1 tsp Ground coriander

1.5 tsp Ground cumin

A pinch of saffron strands

1 tsp Ground turmeric

1 tsp Dried chilli flakes

1.5 tsp Sweet paprika

2 Cinnamon sticks

100g Jumbo golden sultanas

2 Preserved lemons, cut into quarters

20 Pitted olives

400g Tinned chopped tomatoes

400 ml Water

Chopped parsley

Chopped coriander

Salt and black pepper

For the cous-cous:

200g Cous-cous

2 tblsp Extra virgin olive oil.

100g Nuts, Toasted in a fry pan to brown.

1 tsp Ground turmeric

350 ml Boiling water

Salt and black pepper

Chopped parsley

Chopped mint.

Method:

  • Pre heat an oven to 180 degrees C ( 350 degrees F) Gas mark 4.
  • Heat a large sauce pan on the stove with 2 table spoons of cooking oil. Fry the goat in batches to brown.
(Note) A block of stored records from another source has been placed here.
Compound  System  Functional  Remark  Result
clean molybdenum (110) surface  reaction Hf(OiPr)4 → Hf(OiPr)3* + OiPr* (Hf(OiPr)4 = tetraisopropoxohafnium), in-plane cell area 1.54 nm²  r2SCAN+rVV10  -  Bader charge on the reacting Hf atom in the transition state 2.11 e; Bader charge on the reacting O atom in the transition state -1.21 e
a-HfO2 with a surface OH coverage of 6.7 per nm²  reaction O-H* + HfCl4 → O-HfCl3* + HCl at a full inhibitor layer of trimethoxy(phenyl)silane (bound by SiPh(OMe)3 + H* → SiC8H11O2* + CH4O; 2.5 per nm²), in-plane cell area 1.19 nm²  r2SCAN+rVV10  an unconfirmed saddle; one patch of a glass that a learned potential made; other bonds change too  Bader charge on the reacting Hf atom in the transition state 2.57 e; Bader charge on the reacting Cl atom in the transition state -0.49 e
α-cristobalite SiO2(101) with 4.9 single silanols per nm²  reaction O-Hf(OMe)3* + H2O + H2O → O-Hf(OH)(OMe)2* + MeOH + H2O (co-reactant's ligand exchange; following O-H* + Hf(OMe)4 → O-Hf(OMe)3* + MeOH; the grafted Hf is bonded to one O and one OH of the surface), 1.63 nm² cell  r2SCAN+rVV10  -  Bader charge on the reacting Hf atom in the transition state 2.73 e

DFT results

We ran DFT-LDA on neutral antisite tantalum on the hafnium sublattice in HfTa₂C₂ (space group Immm) (35-atom supercell) and found that its N(E) within ~0.4 eV of E_F is 0.325 states/eV per atom.
When Ni substituting for Pt (next to 12 Pt) in Pt7Sn (space group Fm-3m) (1 in 28) is calculated with DFT (PBEsol), the N(E) within ~0.4 eV of E_F is 1.011 states/eV per atom, the spin polarization ratio near the Fermi energy is -5.80 % and the largest on-site spin moment is 0.764 Bohr magnetons.
When Cl substituting for S in Sc5Sb3S (space group P-31m) (1 in 6) is calculated with r2SCAN+SOC, the N(E) within ~0.4 eV of E_F is 0.678 states/eV per atom.
We ran optB86b-vdW on rutile IrO₂ and found that its N(E) within ~0.4 eV of E_F is 0.474 states/eV per atom.
When copper-site lithium in Ca₄Cu (space group Cc) (1-in-6 replacement) is calculated with optB88-vdW, the N(E) within ~0.4 eV of E_F is 0.967 states/eV per atom.
When barium-site lanthanum (14-fold site) in Ba₃Ag₂ (space group R3̄) (1-in-18 replacement) is calculated with HSE06 hybrid DFT, the N(E) within ~0.4 eV of E_F is 0.845 states/eV per atom.
When a neutral nickel vacancy in TiCo₂Ni (space group P4/mmm) (32-atom supercell) is calculated with DFT (PBEsol), the N(E) within ~0.4 eV of E_F is 1.006 states/eV per atom, the spin polarization ratio near the Fermi energy is -46.41 %, the net spin magnetization integrated over the cell is 12.82 Bohr magnetons and the largest on-site spin moment is 0.902 Bohr magnetons.
When ruthenium-site selenium in modified-fluorite RuO₂ (1-in-8 replacement) is calculated with r2SCAN meta-GGA, the N(E) within ~0.4 eV of E_F is 0.522 states/eV per atom.
When Cu₄Ge₂S₂Te₃Se (space group P1) is calculated with DFT (PBEsol), the N(E) within ~0.4 eV of E_F is 0.306 states/eV per atom and the enthalpy of mixing ΔH_mix from the Imm2 end members Cu₂GeSSe₂ and Cu₂GeSTe₂ is 6.509 meV/atom.
When Ag₂La₄HgSn (space group Pmmm) is calculated with optB88-vdW, the N(E) within ~0.4 eV of E_F is 1.008 states/eV per atom.
We ran optB88-vdW on Y substituting for La in La2Rh4AgSb3 (space group P-4m2) (1 in 8) and found that its N(E) within ~0.4 eV of E_F is 0.619 states/eV per atom.
We ran HISS on aluminum-site arsenic (next to 9 Al and 5 Ru) in Ru₂Al₃ (space group I4/mmm) (1-in-27 replacement) and found that its N(E) within ~0.4 eV of E_F is 0.177 states/eV per atom.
Crystal & Symmetry & Theory & Result \\
\hline
LuPu2O4 & Fd-3m & r²SCAN+U & absolute value of the nuclear quadrupole coupling constant of oxygen 0.587 MHz; highest-frequency O NQR line 0.176 MHz \\
TiTaB₄ & I4̄m2, #119 & DFT-r2SCAN & absolute value of the nuclear quadrupole coupling constant of tantalum 512 MHz; highest-frequency Ta NQR line 110 MHz \\
Ba7In2SbN2 & Cmmm & r²SCAN+rVV10 & absolute value of the nuclear quadrupole coupling constant of antimony 8.07 MHz; highest-frequency Sb NQR line 2.33 MHz; principal component of the electric field gradient at the nitrogen site 0.69 ×10²¹ V/m²; (V_xx − V_yy)/V_zz at the N site 0.15; absolute value of the nuclear quadrupole coupling constant of nitrogen 0.340 MHz; highest-frequency N NQR line 0.268 MHz \\
NbV₂Ga₄ & I4/mmm, #139 & DFT-r2SCAN & absolute value of the nuclear quadrupole coupling constant of vanadium 4.69 MHz; highest-frequency V NQR line 1.00 MHz; principal component of the electric field gradient at the gallium site -5.85 ×10²¹ V/m²; (V_xx − V_yy)/V_zz at the Ga site 0.54; absolute value of the nuclear quadrupole coupling constant of gallium 24.2 MHz; highest-frequency Ga NQR line 12.7 MHz \\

First-principles data

cubic IrSi2 (iridium silicide) (Fm-3m, No. 225) (-2.4% [001] uniaxial strain) was studied in optB88-vdW, where its volume equals 16.0 Å³/atom.
tetragonal Fe2Ni intermetallic (I4/mmm, No. 139) was studied in GGA-PBE, where its density of states within about 0.2 eV of the Fermi level equals 0.804 states/eV per atom, its mean Fermi velocity equals 3.584 10⁵ m/s, its spin polarisation near the Fermi level equals -39.76 % and its largest spin moment on one atom equals 2.542 μB.
Fe2Cu9Bi2Sb (Amm2) was studied in GGA-PBE, where its volume equals 15.6 Å³/atom.
delta-NbNi3 (under biaxial strain of +2.4% in the (010) plane, other dimensions fixed) was studied in PET-MAD-S 1.6 (machine-learned potential), where its energy relative to the unstrained cell equals 20.52 meV/atom and its mean in-plane stress, positive in tension equals 10.94 GPa.
hexagonal boron nitride (BN) (P-6m2, No. 187) (under +1.5% shear between [1-100] and [0001]) was studied in rev-vdW-DF2, where its mean distance to the nearest neighbour equals 1.450 Å, its shortest distance from B to its first shell of neighbours equals 1.450 Å and its longest distance from B to its first shell of neighbours equals 1.450 Å.
cubic TiV intermetallic (Pm-3m, No. 221) was studied in MS2 (remark: doubtful), where its formation energy equals 0.16 eV/atom.
Within r²SCAN+D3(BJ), tetragonal sulfur diiodide (SI2) (P4_2/mnm, No. 136) is found to have a volume of 38.0 Å³/atom.
Within GGA-PBEsol, hexagonal HfZr intermetallic (P-6m2, No. 187) (biaxially strained by -1% in the (0001) plane) is found to have a lowest optical phonon at the zone centre (negative if imaginary) of 76.54 cm⁻¹.
Within HSE06@PBE, trigonal AlGaSb2 (aluminum gallium antimonide) (P3m1, No. 156) is found to have a calculated band gap of 0.76 eV.
monoclinic TaHf2VC2 (tantalum hafnium vanadium carbide) (Cm, No. 8) was studied in GGA-PBEsol, where its calculated band gap equals 0.00 eV.
trigonal palladium ditelluride (PdTe2) (P-3m1, No. 164) (4 GPa) was studied in r²SCAN, where its change in volume equals -6.102 %.
Within GGA-PBEsol, rhombohedral B4 Fe3 La1 O12 (R32, No. 155) (under biaxial strain of +1.5% in the (0001) plane, other dimensions fixed) (remark: not the ground state; doubtful) is found to have a hole mass (harmonic mean over directions) of 2.548 m_e.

Calculated properties

| compound | symmetry | system | method | remark | result |
|---|---|---|---|---|---|
| PdO (palladium oxide) | Fm3̄m | - | TPSS | - | density of electronic states g(E) within roughly 0.2 eV on either side of the Fermi level 0.629 states/eV per atom; Fermi velocity averaged over the Fermi surface 6.526 10⁵ m/s |
| antifluorite Na2S | Fm-3m | -0.8% biaxial strain in the (001) plane | LDA | - | strain energy 0.650 meV/atom; mean biaxial stress (tension positive) -0.558 GPa |
| Cs₃RbF₄ (cesium rubidium fluoride) | Cmmm | - | r2SCAN+D3(BJ) | doubtful | hole effective mass (harmonic mean over directions) 2.131 m₀ |
| Ag-Cu-Al compound AgCuAl₄ | P4/mmm | - | rSCAN | - | density of electronic states g(E) within roughly 0.2 eV on either side of the Fermi level 0.306 states/eV per atom |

Computed values

According to DFT-r2SCAN, CNbTi (Cmmm) has a formation energy of -0.65 eV/atom.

Remove from the pan and set aside.
  • Add another table spoon of oil to the pan and add the onions and fry until beginning to brown.
  • Add the garlic, ginger, ground coriander, turmeric, saffron, cumin, chilli flakes and paprika.
  • Fry the onion and spice mix for 2 minutes, stirring constantly.
  • Add the tomatoes, water, cinnamon sticks, preserved lemon, olives and sultanas, season with salt and pepper.
  • If using an a tagine pot, add the cooking liqueur to the meat, put the lid on and place in the oven. If using an oven proof saucepan or baking dish, cover with a lid or tightly with tin foil and place in the oven
  • Cook for 2 and a half hours. Check regularly and add more water if drying out too much.
  • Remove from the oven, check the meat is tender, if it is then add the herbs, replace the lid and allow to stand for 5 minutes before serving.

For the cous-cous:

  • In a bowl mix the cous-cous, olive oil, turmeric, salt and pepper.
  • Pour the boiling water over the cous-cous and cover the bowl.
  • Leave for five minutes.
  • Stir in the nuts and herbs before serving.